Business Equity Loan Program – City of Charlotte, North Carolina
The Business Equity Loan Program seeks to stimulate small business investment, create and retain jobs, and provide increased opportunities for small businesses to obtain the capital they need to be successful.
The program seeks to accomplish this by partnering with conventional, private-sector lenders in making loans to eligible small businesses in Charlotte, North Carolina.
Eligible Businesses – Start-up and expanding for-profit service, retail, and manufacturing businesses needing additional equity to qualify for primary financing from a Bank and who meet all of the City’s program guidelines are eligible to apply.
– Businesses located outside of the Business Corridor Revitalization Geography must be in one of the following sectors: Health; Defense; Energy/Environment; Finance; Motorsports; Manufacturing.
– Business owners must have less than $750,000 of personal net worth.

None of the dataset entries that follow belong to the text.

Computed values

formula & case & theory & remark & principal ⁷³Ge hyperfine value (smallest in size) [MHz] & principal ⁷³Ge hyperfine value (middle in size) [MHz] & principal ⁷³Ge hyperfine value (largest in size) [MHz] \\
\hline
zinc-blende Si$_{0.5}$Ge$_{0.5}$ & copper in an interstitial position (Cu$_{i}$), an ordered alloy, charge 0, spin 1/2, about Td symmetry, nucleus: Ge with 4 Si at 2.40 to 2.43 Å and 1 Cu at 2.80 Å, 2.8 Å from the atom with the most spin, mean of 6 alike & HSE06 & probably depends on the cell's size; the isotropic part lacks core polarization & -12.2 & -12.2 & -12.5 \\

First-principles data

Formula & Space group & Case & Functional & Remark & Highest zone-center phonon [cm⁻¹] \\
\hline
Y2O2Te & I4/mmm & +1% biaxial strain in the (001) plane & DFT-PBEsol & without LO-TO splitting & 504 \\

Simulation summary

1. In5As3SO2 [Pmm2]: DFT-PBEsol (remark: without LO-TO splitting) highest zone-center phonon 498 cm-1
2. SnGeTe₂ [Pm]: DFT-HSE06 volume 30.6 Å³/atom
3. LaAuS₂ [R-3m]: vdW-DF (remark: doubtful: it includes the strain energy of another functional's geometry) formation energy -1.47 eV/atom
4. Ba₂ZrPtO₆ [Fm-3m]: DFT-PBEsol theoretical smallest direct gap 1.629 eV
5. MnNi₅ [P-6m2]: PET-OMat-S (machine-learned potential) (remark: without LO-TO splitting) highest zone-center phonon 296 cm-1
6. Li₃Ti₃Ir₃SnSi₂ [Imm2]: DFT-r2SCAN lowest optical phonon at the zone centre (negative if imaginary) 99.26 cm⁻¹
7. YCuSnS₃ [P2₁/m]: DFT-PBEsol (remark: without LO-TO splitting) highest zone-center phonon 302 cm-1
8. MgCu2SnSeTe3 [Cm]: DFT-r2SCAN volume 28.4 Å³/atom
9. strontium hexafluorotitanate [R-3m], ε_biax = -2.25% in the (0001) plane, all other strains zero: SOGGA (remark: without LO-TO splitting) highest zone-center phonon 641 cm-1
10. MgCd₄Te₅ [I-4m2], (001)-plane biaxial strain: -2%: DFT-r2SCAN lowest optical phonon at the zone centre (negative if imaginary) 28.68 cm⁻¹
11. MnPt₂Ga [Fm-3m]: DFT-r2SCAN formation energy -0.64 eV/atom
12. Ba₃Pd₃Zn₃GaSi₂ [Cm]: DFT-PBEsol formation energy -0.50 eV/atom
13. Sc₂Si₄O₁₁ [P-1], fixed Al₂Si₄O₁₁ cell: G0W0+BSE binding energy of the lowest direct exciton 1.889 eV, energy of the lowest bright exciton 5.891 eV, refractive index at 589 nm with excitons 1.641
14. CuCdAlTe3 [Cm]: DFT-PBEsol formation energy -0.31 eV/atom
15. Ti2VCu [P42/mmc]: optB88-vdW density of states within about 0.4 eV of the Fermi level 1.131 states/eV per atom
16. LuInV2O8 [I-4]: PET-OMAD-S (machine-learned potential) volume 11.1 Å³/atom
17. HfSn₂PtS₈ [C2/m], ε_biax = +3% in the (100) plane, all other strains zero: BEEF-vdW energy relative to the unstrained cell 10.56 meV/atom, mean in-plane stress, positive in tension 2.330 GPa
18. La2PdTe [R-3m]: DFT-HSE06 density of states within about 0.2 eV of the Fermi level 0.403 states/eV per atom, mean Fermi velocity 2.123 10⁵ m/s
19. Hf₂N₂O [C2/m]: DFT-r2SCAN (remark: without LO-TO splitting) highest zone-center phonon 692 cm-1
20. Co₄AsP₃SeS₃ [R3]: PBE0-1/3 elastic Debye temperature 657.4 K
21. LuScAs₂O₈ [I-4m2]: DFT-PBEsol theoretical smallest direct gap 3.811 eV
22. Zn₄SSe₃ [P3m1], (0001)-plane biaxial strain: -1.5%: HLE16 theoretical band gap 2.76 eV
23. In5GaAs3PSb2 [P1], -1.2% biaxial strain in the (010) plane: DFT-r2SCAN (remark: without LO-TO splitting) highest zone-center phonon 309 cm-1
24. Ta₂Mo₃ [I4/mmm], fixed W₂Mo₃ cell: DFT-r2SCAN resistivity at 300 K 4.9 μΩ cm [lab value: unstrained Mo0.6Ta0.4 (alloy, Im-3m): resistivity = 21.2 μΩ cm (273 K, dc four-probe)]
25. Pb₂CuO₂F₂ [I4/mmm]: optB86b-vdW+U density of states within about 0.2 eV of the Fermi level 0.119 states/eV per atom
26. InGaAl₄N₃P₃ [Cm], +3% [100] uniaxial strain: DFT-HSE06 theoretical smallest direct gap 0.947 eV, energy relative to the unstrained cell 7.464 meV/atom, uniaxial stress, positive in tension 5.096 GPa
27. ScIn₃N₄ [P-43m]: GFN1-xTB (tight binding) volume 12.7 Å³/atom
28. AuIn₂ [Fm-3m], (110)-plane biaxial strain: +0.5%: DFT-HSE06 lowest optical phonon at the zone centre (negative if imaginary) 110.8 cm⁻¹
29. Al₄AsSb₃ [P3m1]: PET-OMAD-S (machine-learned potential) (remark: without LO-TO splitting) highest zone-center phonon 344 cm-1
30. Zr₂ZnC [R-3m]: DFT (LDA) formation energy -0.63 eV/atom
31. Pd5InSe [P4/mmm]: DFT-r2SCAN resistivity from phonons at 300 K (in the basal plane) 36.56 μΩ cm, resistivity from phonons at 300 K (along c) 26.08 μΩ cm, electron-phonon coupling constant λ 0.346, electrons' mean free path at 300 K 7.380 nm
32. TaNb₂Al [P4/mmm]: MS0 volume 17.2 Å³/atom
First-principles data

compound; symmetry; lab value; theory; volume [Å³/atom]
BaSrMgS2Br2; Cmcm; -; DFT-PBEsol; 27.3
RbHgBr₃; No. 12; -; DFT-HSE06; 39.3
YTlSeTe; P-6m2; -; DFT-PBEsol; 30.3
ZnGa₂Se₃Te; No. 5; -; DFT (LDA); 24.7
AgInSeTe; Cc; -; DFT-HSE06; 31.1
Ca₂Ru₄B₂SnSi₃; No. 107; -; DFT (LDA); 15.2
BaAg₂Sb₂; No. 129; -; DFT-r2SCAN; 27.3
K₂PtI₃Br; No. 38; -; DFT-PBEsol; 38.8
NbIr3; Pm-3m; volume 14.75 Å³/atom (diffraction); DFT-PBEsol; 14.6
BaIrSbO6; P312; -; DFT-PBEsol; 15.5
SnLaBiPbO₆; No. 146; -; MACE-MPA-0+D3(BJ) (machine-learned potential); 16.0
InAu₂SbBi₂; No. 160; -; PET-OMat-S (machine-learned potential); 27.8
CdHg2SSe2; Cmc21; -; DFT-HSE06; 28.1
MoNiAs; P-62m; -; PET-OMat-S (machine-learned potential); 13.7
YZrGe; No. 139; -; DFT-r2SCAN; 22.9
YNi₄Sb₂; No. 136; -; PET-OMat-S (machine-learned potential); 16.3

{"formula": "fluorinated bixbyite In2O3(111), with 3.4 bridging F per nm², after replacing 2.3 O per nm² by 2 F each", "case": "removal of one surface atom as InF3(g), surface area of 1.78 nm² per cell", "xc": "rev-vdW-DF2//r2SCAN+rVV10", "remark": "not checked against measurements; a rebuilt layer, which a real surface needn't reach; an upper bound", "lowest-energy removal cost among the sites examined, any ligands taken off the surface [eV]": 4.85}
{"formula": "adsorbate-free Mo (110) facet", "case": "surface Mo atom (bonded to 10 Mo, and to Cl of the adsorbate; 0.1 Å above the adsorbate-free surface's top heavy atom; one of 8 alike) beside the adsorbed product of the step TiCl2* → TiCl* + Cl* (earlier: TiCl4 dissociates at its bond to Cl, then the fragment gives Cl to the face), at a coverage of 0.89/nm²", "xc": "r2SCAN+rVV10", "remark": "the product may have lower forms", "shortest Mo–Mo bond length [Å]": 2.61, "longest Mo–Mo bond [Å]": 3.18, "bond length between surface Mo and adsorbate Cl [Å]": 2.50}
{"formula": "the gas-phase ion-pair formation e⁻ + SnF4(OH2) → SnF4⁻ + H2O⁺ + e⁻", "xc": "r2SCAN-D4//ωB97X-D3(BJ)", "remark": "not checked against measurements", "reaction threshold energy from thermochemistry at 0 K [eV]": 10.57}
{"formula": "amorphous SiCN:H with a hydrogen content of 39 at.% (simulation cell Si36N22C28H54)", "case": "reaction Si-H + H2 → Si-H + H2 of one molecule with one Si-H bond, one site selected for low final-state energy, d(Si–H) = 1.46 Å, attacked Si with 1 H and 3 N neighbors, leaving H with 1 Si", "xc": "r2SCAN+rVV10", "remark": "barely checked against measurements; the glass is a bond-switching model; other bonds change too; probably about 0.2 eV too low, to judge by coupled cluster on molecules", "transition state energy E_TS (referenced to the free gas and pristine glass) [eV]": 2.97, "activation energy E_a from the lowest-energy pre-reaction state at the bond [eV]": 2.99}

– Prohibited businesses include adult oriented businesses, nightclubs, bars, hotels/motels, tattoo parlors, body-piercing shops, check cashing, pawnshops, car sales lots, gambling including but not limited to internet sweeps and cafes, businesses operating from residential property, non-profits, and any non-conforming uses.
Job Creation and Retention A minimum of one (1) new full-time equivalent job must be created or retained for every $65,000 of City loan funds.
Additional consideration is given for manufacturing firms.
Maximum Loan Amounts Maximum Loan Amounts are based upon a number of factors including the Bank loan amount, jobs being created or retained, and location of the business: – The City loan will not exceed the total Bank loan amount.
– A borrower’s cumulative City loan(s) cannot exceed $100,000. Manufacturing businesses have a maximum limit of $150,000. – For projects located within the Business Corridor Revitalization Geography, the City loan can be up to 40% of the total project costs.
– For projects located outside of the Business Corridor Revitalization Geography, the City loan can be up to 25% of the total project costs Loan Terms Principal repayment of the City’s loan is typically deferred for 1 – 3 years based upon project analysis and underwriting as conducted by the City.
– During the deferral period the City will require a minimum monthly payment; this payment may consist of interest-only payments based on the current prime rate.
– Upon expiration of the deferral period the Borrower is required to begin Principal and Interest (P&I) amortization of the loan, typically priced at the then current prime rate and not to exceed prime + 1.00%.
– Typical loan term is 10-years, including the deferral period, though longer or shorter terms can be considered based upon project underwriting and generally accepted commercial loan underwriting guidelines.